Translocation Time through a Nanopore with an Internal Cavity Is Minimal for Polymers of Intermediate Length

The translocation of polymers through nanopores with large internal cavities bounded by two narrow pores is studied via Langevin dynamics simulations. The total translocation time is found to be a nonmonotonic function of polymer length, reaching a minimum at intermediate length, with both shorter and longer polymers taking longer to translocate. The location of the minimum is shown to shift with the magnitude of the applied force, indicating that the pore can be dynamically tuned to favor different polymer lengths. A simple model balancing the effects of entropic trapping within the cavity against the driving force is shown to agree well with simulations. Beyond the nonmonotonicity, detailed analysis of translocation uncovers rich dynamics in which factors such as going to a high force regime and the emergence of a tail for long polymers dramatically change the behavior of the system. These results suggest that nanopores with internal cavities can be used for applications such as selective extraction of polymers by length and filtering of polymer solutions, extending the uses of nanopores within emerging nanofluidic technologies.

Figure 1

Schematic of the nanopore with a large internal cavity and smaller pores on both the cis and trans side. The polymer is depicted as being stuck within the cavity.

Figure 2

Time evolution of $N_{\text{cis}}$, $N_{\text{cavi}}$, and $N_{\text{trans}}$, shown in blue, red, and green respectively, for an example successful translocation event. The vertical lines show transitions between the states described in the text.
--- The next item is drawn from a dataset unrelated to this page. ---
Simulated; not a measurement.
{"formula": "LuBi3O6", "space_group": "R-3", "property": "surface energy and band edges", "of": {"face": "(1 0 -1 1)", "terminations": ["Bi, with O at 0.22 Å and O at 0.31 Å beneath it as cut", "O, with Bi at 0.34 Å beneath it as cut"]}, "method": {"name": "r²SCAN on a slab", "program": "dft"}, "notes": ["The slab's two sides differ, so its energy and stress are their means, and any pair of numbers is in the order of the terminations.", "The slab is bare and stoichiometric. A learned potential (PET-OMat) chose its cut.", "The values leave out spin–orbit coupling.", "The remaining notes are on the crystal's structure and ground state.", "With spin–orbit coupling a gap in r²SCAN is usually too narrow, so it needn't be nearer the real one than the gap without."], "caution": "Some of these results are doubtful; see the notes after them.", "structure": {"cell": {"a": 10.336, "c": 10.951}, "sites": [["Lu", "3a", 0, 0, 0], ["Lu", "3b", 0, 0, 0.5], ["Bi", "18f", 0.0494, 0.257, 0.2058], ["O", "18f", 0.021, 0.1737, 0.869], ["O", "18f", 0.0526, 0.202, 0.3921]], "relaxed_in": "r²SCAN", "starting_structure": "a calculated one from the Materials Project", "slab": {"atoms": 60, "thickness_A": 20.8, "surface_cell": {"a": 7.0, "b": 7.0, "gamma": 95.3}}}, "values": {"mean_surface_energy_J_per_m2": null, "ionisation_energy_eV": null, "electron_affinity_eV": null}, "ground_state": {"method": "r²SCAN", "program": "dft", "energy_above_hull_meV_per_atom": 67, "magnetic_order": "none"}, "notes_on_the_results": {"notes": ["As cut, the slab has an electric field inside, from a polar cut or from charge that passes between its sides, and it wasn't relaxed. Another termination of this face needn't have one. Such a field tilts a slab's levels, and makes its energy depend on its thickness. So its figures are unreliable, and none is given as a value.", "The cut breaks 8.2 Bi–O (2.12 to 2.43 Å) and 2.1 Lu–O (2.22 Å) bonds per nm², besides 4.1 Bi–O (2.71 to 2.88 Å) contacts, for the two new faces together.", "The remaining notes are on the crystal's structure and ground state.", "Without spin–orbit coupling, a wide gap in r²SCAN of an oxide of Bi is typically within about 10% of the measured edge of absorption."], "on_the_method": {"known_error": "None applies, since it gives no value."}}, "run_times": {"this_property": ["The learned potential PET-OMat, first guess at the structure, which DFT may not use (20 atoms): 9 s on 4 vCPUs (AMD EPYC).", "The learned potential PET-OMat, screening and relaxations of candidate slabs, 4 runs (at most 128 atoms): from 3.4 min (1 face) to 9.3 min (14 faces) on 16 vCPUs (AMD EPYC), summing to 20 min.", "r²SCAN relaxation in a fixed cell, 5 runs (cell with vacuum): from 53 s (60 atoms, 6 k-points, 11 steps) to 5.2 min (160 atoms, 3 k-points, 16 steps) on 16 vCPUs (AMD EPYC), summing to 12 min.", "r²SCAN single point, 12 runs: from 11 s (20 atoms, 52 k-points) to 3.7 min (60 atoms, 64 k-points, cell with vacuum) on 16 vCPUs (AMD EPYC), summing to 17 min.", "r²SCAN single point, 3 runs (20 atoms): from 15 s to 19 s (both of those: 36 k-points) on 4 vCPUs (AMD EPYC), summing to 52 s.", "r²SCAN single point with band energies, 2 runs (cell with vacuum): 3.2 min (160 atoms, 3 k-points, bands at 11 k-points) and 6.0 min (180 atoms, 4 k-points, bands at 14 k-points) on 16 vCPUs (AMD EPYC).", "r²SCAN single point with band energies, 2 runs (20 atoms, bands at 1 k-point): 10 s (54 k-points) and 10 s (3×3×3 k-mesh) on 4 vCPUs.", "HSE06 single point with band energies (20 atoms, 54 k-points, bands at 1 k-point): 31 s on 16 vCPUs (AMD EPYC).", "HSE06 single point (100 atoms, 2 k-points, cell with vacuum): 3.3 min on 16 vCPUs (AMD EPYC).", "Together these used 17 vCPU-hours.", "These runs were for 5 cuts of its faces together."]}}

The schematics illustrate the polymer behavior described in the text.

Figure 3

Numerical measurements of five metrics defined in the text. Panel (a) shows $t_{\text{trans}}$, (b) $t_{\text{stuck}}$, (c) $t_{\text{exit}}$, (e) $N_{\text{stuck}}$, (f) $N_{\text{exit}}$, and all of these are plotted against chain length, $N$. Panel (d) contains schematics illustrating the exit phase for medium-length chains (d1,d2) and long chains (d3–d5).

Figure 4

Comparison between numerical measurements of the chain length $N$ that minimizes $t_{\text{stuck}}$, shown as markers, and the values predicted by the free-energy model, shown as dotted lines. The solid blue line indicates chains with $R_G=r_{\text{eff},\text{cavi}}$. The black line indicates the highest monomer density for which the model should hold [43].